Analysis of experiments: General features. The options for analyzing all factorial, response surface, and mixture designs are general in nature, can handle unbalanced and incomplete designs, and give the user full control of the choice of models to be fitted to the data. The program will compute the generalized inverse of the X'X matrix (where X stands for the design matrix) to determine the estimable effects, and the effects that are aliases of other effects. The program will then automatically report the table of aliases and compute the parameter estimates for all non-redundant effects. You can also manually "toggle" specific effects in and out of the current model quickly and easily, and observe the effect on the overall fit. All analyses can be performed in terms of recoded factor values or the original factor values, and a large number of output options are provided to review the parameter estimates, analysis of variance table, etc. Numerous additional options are provided for exploring the predicted (fitted) means, surfaces, etc.; these options will be further described in the context of the respective designs below.

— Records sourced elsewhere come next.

Compound & Theory & Wad (unrelaxed) [J/m²] \\
\hline
monolayer molybdenum diselenide contacted by cobalt disilicide (110) & ML-r²SCAN+rVV10 & 0.66 \\
monolayer tin monoxide contacted by gallium (010) & ML-r²SCAN+rVV10 & 0.96 \\
monolayer WS2 on Ag(111) & ML-r²SCAN+rVV10 & 0.63 \\
monolayer MoSi2N4 on TaC(100) & ML-r²SCAN+rVV10 & 0.48 \\
monolayer h-BN contacted by platinum (111) & ML-r²SCAN+rVV10 & 0.49 \\
monolayer MoSSe (Se side down) contacted by iron (110) & ML-r²SCAN+rVV10 & 1.38 \\
monolayer tin disulfide contacted by zinc (10-10) & ML-r²SCAN+rVV10 & 0.54 \\
monolayer antimonene on Re(0001) & ML-r²SCAN+rVV10 & 1.57 \\
monolayer phosphorene on ZrN(100) & ML-r²SCAN+rVV10 & 1.40 \\
monolayer WSSe (Se side down) contacted by platinum ditelluride & ML-r²SCAN+rVV10 & 0.28 \\
monolayer bismuth selenide contacted by silver (110) & ML-r²SCAN+rVV10 & 0.84 \\
monolayer tin selenide contacted by tungsten disilicide (110) & ML-r²SCAN+rVV10 & 1.54 \\
monolayer palladium diselenide contacted by copper (110) & ML-r²SCAN+rVV10 & 1.90 \\
monolayer bismuth selenide contacted by magnesium (0001) & ML-r²SCAN+rVV10 & 2.07 \\
monolayer SnSe on Pt(100) & ML-r²SCAN+rVV10 & 2.66 \\
monolayer WSi2N4 contacted by Td-WTe2 & ML-r²SCAN+rVV10 & 0.27 \\
monolayer WSi2N4 contacted by titanium nitride (100) & ML-r²SCAN+rVV10 & 0.46 \\
monolayer α-In2Se3 (tetrahedral indium down) contacted by tantalum nitride (110) & ML-r²SCAN+rVV10 & 4.72 \\
monolayer phosphorene contacted by hafnium (0001) & ML-r²SCAN+rVV10 & 5.05 \\
monolayer HfSe2 on ZrSiS & ML-r²SCAN+rVV10 & 0.27 \\
monolayer ZrSe2 on TaSe2 & ML-r²SCAN+rVV10 & 0.26 \\
monolayer tungsten disulfide contacted by vanadium ditelluride & ML-r²SCAN+rVV10 & 0.29 \\
monolayer bismuth oxybromide contacted by rhenium (10-10) & ML-r²SCAN+rVV10 & 0.64 \\
monolayer tin disulfide contacted by nickel ditelluride & ML-r²SCAN+rVV10 & 0.28 \\
monolayer gallium telluride contacted by tantalum nitride (100) & ML-r²SCAN+rVV10 & 1.34 \\
monolayer zirconium diselenide contacted by tungsten (100) & ML-r²SCAN+rVV10 & 2.36 \\
monolayer WS2 on MoSi2(110) & ML-r²SCAN+rVV10 & 0.65 \\
monolayer gallium selenide contacted by cadmium (0001) & ML-r²SCAN+rVV10 & 0.34 \\
monolayer zirconium triselenide contacted by nickel (100) & ML-r²SCAN+rVV10 & 2.49 \\
monolayer α-In2Se3 (octahedral indium down) contacted by titanium nitride (100) & ML-r²SCAN+rVV10 & 1.04 \\
monolayer tungsten diselenide contacted by Ti3C2Cl2 & ML-r²SCAN+rVV10 & 0.28 \\
monolayer hafnium disulfide contacted by titanium ditelluride & ML-r²SCAN+rVV10 & 0.25 \\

Residual analyses and transformations Residual analyses and transformations. A large number of graphs and other output options are provided for further analyses of residuals from a given model. Specifically, the program will compute predicted (fitted) and residual values and their standard errors, user-defined prediction intervals and confidence intervals for the predicted (fitted) values, standardized predicted and residual values, studentized residuals, deleted residuals, studentized deleted residuals, leverage scores, Mahalanobis and Cook distances, and DFFIT and standardized DFFIT values. All of these residual statistics can be saved for further analysis using other STATISTICA modules (e.g., in order to analyze serial correlations of errors via the Time Series module). Also, these residual statistics for each observation can be reviewed in the order of the observation (case) numbers, or displayed in the order sorted by their magnitudes; thus, outliers with respect to any of the residual statistics can quickly be identified. As further aids for evaluating the fit of the respective model, and for identifying outliers, you can review histograms of residual (and deleted residual) and predicted values, scatterplots of (deleted) residual versus predicted values, or normal, half-normal, and de-trended normal probability plots of (deleted) residuals. Also, as a check for serial correlation of residuals, you can plot the (deleted) residual values against the case numbers. In all plots of individual observations (e.g., residual values for cases), the points are identified by their respective case numbers or labels, and therefore, it is very easy to identify outliers in a dataset. Finally, maximum-likelihood lambda values can be computed for the Box-Cox transformation of the response variables; a plot of the residual sums of squares versus lambda, along with the confidence limit of lambda, accompanies the results in the Box-Cox transformation plot.

Back to Top

Response (Desirability) ProfilerOptimization of single or multiple response variables: The response (desirability) profiler. A unique set of options is provided to allow the user to interactively optimize single or multiple response variables, given the current model. First, for second-order response surface models and mixture surface models, the program will compute the factor settings associated with the minimum, maximum, or saddle point value of the respective surface (i.e., determine the critical value of the current surface, along with the respective eigenvalues and eigenvectors, to indicate the curvature and orientation of the quadratic response surface). Note that for mixture designs, the desirability profiler options are not based on a simple reparameterization of the mixture model to an unconstrained surface model (which can lead to erroneous results, such as optimum factor settings that are not valid mixtures); instead all computations will be performed based on the actual (currently fitted constrained) mixture model. Thus, when searching for the optimum factor settings given the desirability function for one or more response variables, it is assured that only the constrained (mixture) experimental region is inspected, and that the resulting factor settings sum to a valid mixture. Second, a comprehensive set of graphical options is provided for visualizing the predicted values of one or more response variables as a function of each factor in the analysis, while holding all other factors constant at particular values. Specifically, for multiple response variables you can specify a desirability function that reflects the most desirable value for each response variable, and the importance of each variable for the overall desirability. Then you can plot the profiles of the desirability function (computed from the predicted values of each response variable) across a user-defined number of levels for each factor. Also, the profiles for each individual response variable, along with confidence intervals, can be displayed in the same graph.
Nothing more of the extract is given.